Changes appeal to Junior

Dale Earnhardt Jr. said he believed he and his cousin, Tony Eury Jr., each could enjoy more success in NASCAR now that they no longer were on the same team.

“I’d always heard it’s hard to work with family, but I never experienced that. It had always been great,” Earnhardt Jr. said of Eury, who along with Tony Eury Sr. headed up the No. 8 Chevrolet team until the recent shake-up at Dale Earnhardt Inc. “(Tony Jr.) knows exactly what I am thinking at the track at all times. That was a little bit of our downfall at times, we probably expected too much out of each other.”

Earnhardt Jr., who finished fifth in the final Nextel Cup standings this year, will have Pete Rondeau as his crew chief next year. Rondeau, along with the core members of his crew, will move over to the No. 8 from Michael Waltrip’s No. 15 Chevrolets. Eury Jr. and members of Earnhardt Jr.’s crew from this year will move to Waltrip’s team, with Eury Sr. assuming the role of director of competition. Steve Hmiel moves from that job to technical director.

Earnhardt Jr. said he had input into the decision to make the changes. “I wasn’t in there smashing all the buttons,” he said, “but I had input. … I wanted to make sure everything was fair.”

Earnhardt Jr. admitted “it was miserable a lot of the time between the good times” as he worked with the Eurys. The driver’s relationship with Eury Jr. was particularly volatile.

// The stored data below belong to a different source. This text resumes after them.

Crystal  Space group  Method  Volume [Å³ per atom]  experiment
rhombohedral Th2CdZnAs2N2  R3m, No. 160  r²SCAN+rVV10  19.9  -
NiGaSb  F-43m  r²SCAN  17.6  -
tetragonal ordered ZrIn0.25Ga2.75  I4/mmm, No. 139  r²SCAN  17.6  -
tetragonal Ti15Mo5N19  P4/m, No. 83  r²SCAN  9.8  -
tetragonal Cu4SiP11  P-4, No. 81  r²SCAN  17.2  -
monoclinic BaCa11C24  Pm, No. 6  r²SCANh  16.7  -
orthorhombic PtSi  Pnma  r²SCAN  15.1  volume 14.79 Å³/atom (diffraction)
tetragonal HgTi2OTe2  P4/mmm, No. 123  r²SCAN  24.9  -
hexagonal Rh2PtBi2Sb  P63/mmc, No. 194  r²SCAN+rVV10  20.8  -
YGeSb2  Cmcm  r²SCAN  27.4  -
tetragonal GeSi8C9  I-4m2, No. 119  r²SCAN+rVV10  10.5  -
Np4CN3  P4/mmm  r²SCAN  15.4  -
monoclinic Cs2CaZrTe4  P2/m, No. 10  r²SCAN  38.6  -
tetragonal Ca2GeSiN4  I-4, No. 82  GGA-PBEsol  12.4  -
orthorhombic MgBe3O4  Pmn21, No. 31  HSE  7.9  -
orthorhombic Ta2O5  Cmmm, No. 65  r²SCAN+rVV10  16.6  Ta2O5 (Pmmm): volume 12.73 Å³/atom (diffraction)
CsSrSb  P4/nmm  r²SCAN+rVV10  47.2  -
tetragonal Ba4As2Se  I-42d, No. 122  r²SCAN  35.5  -
rhombohedral HgGeF6  R-3, No. 148  r²SCAN+rVV10  12.9  -
trigonal Pm4O5Se  P-3m1, No. 164  r²SCAN  16.9  -
Cu2RhGeSe4  I-42m  HSE  22.1  -
Ba3SrCu8Te8  Pm  r²SCAN  25.6  -
orthorhombic MgAl2O4  Imma, No. 74  r²SCAN  9.3  MgAl2O4 (Fd-3m): volume 9.87 Å³/atom (diffraction)
tetragonal Sc4ZrN5  I4/m, No. 87  r²SCAN  11.5  -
First-principles data

| crystal | space group | system | functional | remark | result | lab value |
|---|---|---|---|---|---|---|
| Ti2Mn2Ir2AlGe | P-4m2 | - | r²SCAN | - | a 4.227 angstrom; lattice parameter c 5.978 angstrom | - |
| CaLaS2(110) | P4/mmm | d_slab = 14.3 Å | r²SCAN+SOC | - | DOS near EF (about ±0.2 eV) 0.352 states/eV per atom | - |
| CaCdPH | P63mc | point defect V_Cd×, 32-site supercell, all Δμ = 0 relative to the elemental phases | r²SCAN | - | ΔEf 3.21 eV | - |
| YZnRhGe2 | I-4m2 | neutral Rh vacancy, 25-atom cell | GGA-PBEsol | - | DOS near EF (about ±0.4 eV) 0.392 states/eV per atom | - |
| zinc-blende ZnSe | F-43m | Hg substituting for Zn, 1 in 27 | r²SCAN | - | a 5.685 angstrom; ⟨dNN⟩ (dopant site, 4-fold coordination) 2.626 angstrom; relative change in volume per atom 0.997 % | - |
| tetradymite-type Sb2SeTe2 | R-3m | point defect P_Te, 1/14 substitution | HSE06+D3(BJ) | - | calculated width of the largest electronic gap close to EF 0.407 eV; calculated HOMO-LUMO gap 0.000 eV | undoped Sb2SeTe2 (R-3m): band gap 0.34 eV (296 K, optical transmission) |
| Cr3Fe2Al6 | Immm | - | r²SCAN | - | net spin moment 1.04 μ_B/atom | - |
| LaYSc2O6(110) | Pmn21 | d_slab = 9.3 Å | r²SCAN+D3(BJ)-ATM | - | EA 1.28 eV | - |
| Mg3La4Y | P4/mmm | point defect Lu_Y, 1/4 substitution | r²SCAN+D3(BJ)-ATM | - | DOS near EF (about ±0.4 eV) 1.124 states/eV per atom | - |
| K2MgH4 | I4/mmm | (001) surface, 6.7 Å film | SevenNet-0 (machine-learned potential) | - | surface energy γ 0.12 J m⁻² | - |
| UB2 | P6/mmm | - | PBEsol+U | - | DOS near EF (about ±0.4 eV) 0.800 states/eV per atom | - |
| In2Ga2SSe3 | Pm | sheet, 2 layers | rev-vdW-DF2 | doubtful | EA 4.85 eV | - |
| Ti3Nb3C2As2 | Cm | - | GGA-PBEsol | - | formation energy from the elements -0.85 eV atom⁻¹ | - |
| SrCaHf2O6 | Imm2 | point defect O_i×, calculated in a cell of 30 atoms | HSE | - | calculated width of the largest electronic gap close to EF 5.897 eV; calculated HOMO-LUMO gap 5.897 eV | - |
| HfZrSSe3 | - | nanosheet | vdW-DF-C09 | doubtful | EA 5.27 eV | - |
| ErAl3C3 | P63/mmc | neutral Al vacancy (3-fold site), 42-atom cell | v2-sregTM | - | DOS near EF (about ±0.4 eV) 0.188 states/eV per atom; spin polarization around the Fermi energy -11.54 %; total magnetic moment per cell 19.84 Bohr magnetons; largest on-site spin moment 2.954 Bohr magnetons | - |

“He and I both agreed that each of us needs to work with different people to learn the maturity and the respect side of it that we didn’t have for each other,” Earnhardt Jr. said. “I think it will be better for both of us. There will be a higher level of respect both ways, coming or going.”

NASCAR driver Dale Earnhardt Jr., right, talks to cousin Tony Eury Jr. in the garage at Daytona Speedway. Eury is moving from Junior's to Michael Waltrip's crew.

Earnhardt Jr. said he knows that Rondeau will be under scrutiny as crew chief for the driver who was named Nextel Cup’s most popular driver for a second straight year.

“He’ll be OK,” Earnhardt Jr. said. “He’s a pretty quiet guy. It’s going to be a big, big relief to work with somebody who’s calm and relaxed and not putting any pressure on me.”